The sanctions in this case highlight the importance that the SEC attaches to truthfully disclosing information to investors, in this case relating to significant difficulties impacting the company's business.

IAP Worldwide Services Inc.

On 16 June 2015, the DOJ announced that IAP Worldwide Services Inc. (IAP), a Florida-based company which provides facility management services, contingency support and technical services, entered into an NPA and agreed to pay USD 7.1 million. The settlement resolved the government's investigation into whether the company conspired to bribe Kuwaiti officials in order to secure a government contract. According to the DOJ, a former vice president of IAP pleaded guilty to conspiracy to violate the Foreign Corrupt Practices Act for his involvement in the bribery scheme.

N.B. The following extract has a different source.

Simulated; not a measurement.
{"formula": "Zn2Sn2Sb3P", "space_group": "C2", "property": "Pockels effect", "method": {"name": "r²SCAN perturbation theory for χ⁽²⁾, the Raman tensors and the Born charges, and r²SCAN+rVV10 finite displacements for the vibrations at Γ, in a clamped cell at 0 K and at low optical frequency", "program": "The DFT code, with our own scripts for combining those by Veithen, Gonze and Ghosez's formula", "known_error": "The error of these figures isn't known, since our tests against measurement counted no such run."}, "notes": ["If spin–orbit coupling, which this response leaves out, makes the real gap narrower than r²SCAN's is without it, the electrons' response is probably larger, and if it closes or inverts the gap these values don't hold.", "The remaining notes are on the crystal's structure and ground state.", "The ground state's two gaps alone don't show whether spin–orbit coupling has inverted the bands.", "With spin–orbit coupling a gap in r²SCAN+rVV10 is usually too narrow, unless the bands are inverted, so it needn't be nearer the real one than the gap without."], "caution": "Some of these results are doubtful; see the notes after them.", "values": {"largest_r_pm_per_V": null, "largest_n3r_pm_per_V": null, "largest_n3r_over_the_permittivity_along_the_field_pm_per_V": null}, "structure": {"cell": {"a": 13.663, "b": 6.126, "c": 6.108, "beta": 116.38}, "sites": [["Zn", "4c", 0.1148, 0, 0.8399], ["Sn", "4c", 0.1212, 0.4611, 0.3856], ["Sb", "2a", 0, 0.7525, 0], ["Sb", "4c", 0.2494, 0.7282, 0.7824], ["P", "2b", 0, 0.2131, 0.5]], "relaxed_in": "r²SCAN+rVV10", "starting_structure": "a calculated one from the Open Quantum Materials Database"}, "ground_state": {"method": "r²SCAN+rVV10", "program": "dft", "energy_above_hull_meV_per_atom": 21, "magnetic_order": "none"}, "notes_on_the_results": {"notes": ["This run failed a check, so its figures are only in these notes, as calculated, and aren't given as values. In r²SCAN+rVV10 the least direct gap is only 0.31 eV, under our limit of 0.7 eV, below which a response of third order depends strongly on the gap, and may not be converged.", "The electrons' response keeps r²SCAN's own gap, which is about 0.3 eV on its k-mesh, though a mesh can miss the band edges. The cell is clamped, as above its acoustic resonances, so the part that a piezoelectric strain adds is left out.", "r in pm/V, with its electrons' and its ions' parts in brackets, and x along a, y along b and z normal to both: r₆₁ = +5.26 (+6.84, −1.58), r₁₂ = +4.82 (+5.95, −1.13), r₆₃ = −4.16 (−4.51, +0.35), r₄₁ = −4.02 (−4.57, +0.55), r₅₂ = −3.83 (−4.40, +0.56), r₃₂ = −3.48 (−4.07, +0.60), and the other independent entries are smaller.", "The largest coefficient for any polarisation of the light and direction of the field is 8.20 pm/V, for light polarised at θ = 74° from z and φ = 139° from x, and a field at θ = 71° from z and φ = 143° from x. The clamped permittivity along that field is 18.8.", "Of that coefficient, taken as positive, the electrons give +10.0 pm/V and the ions −1.82. The ions' largest parts come from the vibrations at 307 cm⁻¹ (−0.56 pm/V, with its kinetic energy 86% on P and 12% on Sn), 310 cm⁻¹ (−0.43 pm/V, with 83% on P) and 195 cm⁻¹ (−0.37 pm/V, with 42% on Sb, 29% on Zn and 28% on Sn).", "The electrons' refractive index n at low frequency is 3.785 for light polarised at θ = 19° from z and φ = 0° from x; 3.963 along b; 4.202 at θ = 71° from z and φ = 180° from x (x lies along a, and z is normal to a and b). A field E changes the refractive index n by −n³rE/2.", "The product n³r reaches 569 pm/V, for about the same light and field as r.", "The ratio of n³r to the clamped permittivity along the field reaches 30.7 pm/V, for light polarised at θ = 73° from z and φ = 145° from x, and a field at θ = 72° from z and φ = 131° from x. There n is 4.127, the clamped permittivity is 18.3, and r is 8.02 pm/V, of which the electrons give +9.76 pm/V and the ions −1.74. The ions' largest parts come from the vibrations at 310 cm⁻¹ (−0.56 pm/V, with its kinetic energy 83% on P) and 195 cm⁻¹ (−0.52 pm/V, with 42% on Sb, 29% on Zn and 28% on Sn).", "The remaining notes are on the crystal's structure and ground state.", "In r²SCAN+rVV10, a gap as narrow as this crystal's is often half the real one, or less."]}, "run_times": {"this_property": ["r²SCAN DFPT Raman tensors and χ⁽²⁾ with their ground state (8 atoms, 4×4×4 k-mesh, 9×9×9 k-mesh for the density and further k-points of its own for the field's response): 41 min on 16 vCPUs (AMD EPYC).", "r²SCAN+rVV10 finite-difference Γ-point phonons with their ground state (8 atoms, 200 k-points): 3.2 min on 16 vCPUs (AMD EPYC).", "r²SCAN DFPT permittivity and Born charges with their ground state (8 atoms, 200 k-points, further k-points of its own for the field's response): 23 min on 4 vCPUs (Intel Xeon Platinum 8375C).", "Together these used 13 vCPU-hours."]}}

In 2004, the Ministry of Interior (MOI) of Kuwait launched a project to develop nationwide surveillance capabilities through closed-circuit television. It was responsible for, amongst other things, the selection of contractors to facilitate the implementation of the project. Phase I of the project was a planning and feasibility period and Phase II was an installation period. According to the DOJ, IAP and the former vice president of IAP allegedly conspired to ensure that IAP was the contractor selected for Phase I of the project. If that were the case, it could adapt the requirements for the Phase II contracts to IAP's own strengths. This would give the company an advantage in the bidding for Phase II of the project. According to the DOJ, in February 2006 IAP, IAP's former vice president, and other IAP executives and senior employees, set up a shell company (Ramaco) to bid on Phase I of the project, in part to conceal IAP's role in adapting the requirements for Phase II of the project, and its conflict of interest in connection with securing the Phase II contract.

The shell company secured the contract for Phase I of the project for approximately USD 4 million. According to the agreements, IAP, IAP's former vice president, and the other participating IAP executives and senior employees paid approximately USD 1,783,688 between September 2006 and March 2008, allegedly to bribe Kuwaiti officials of the MOI.

The DOJ said it entered into a NPA with IAP based on a variety of factors, including IAP's cooperation. The NPA requires IAP to:

  • provide continued cooperation
  • conduct a review of its existing internal controls, policies and procedures
  • make necessary modifications to ensure accurate record keeping
  • implement a rigorous anti-corruption compliance programme
  • report periodically to the DOJ and to the US Attorney's Office of the Eastern District of Virginia regarding remediation and implementation of the anti-corruption compliance programme and internal controls, policies and procedures.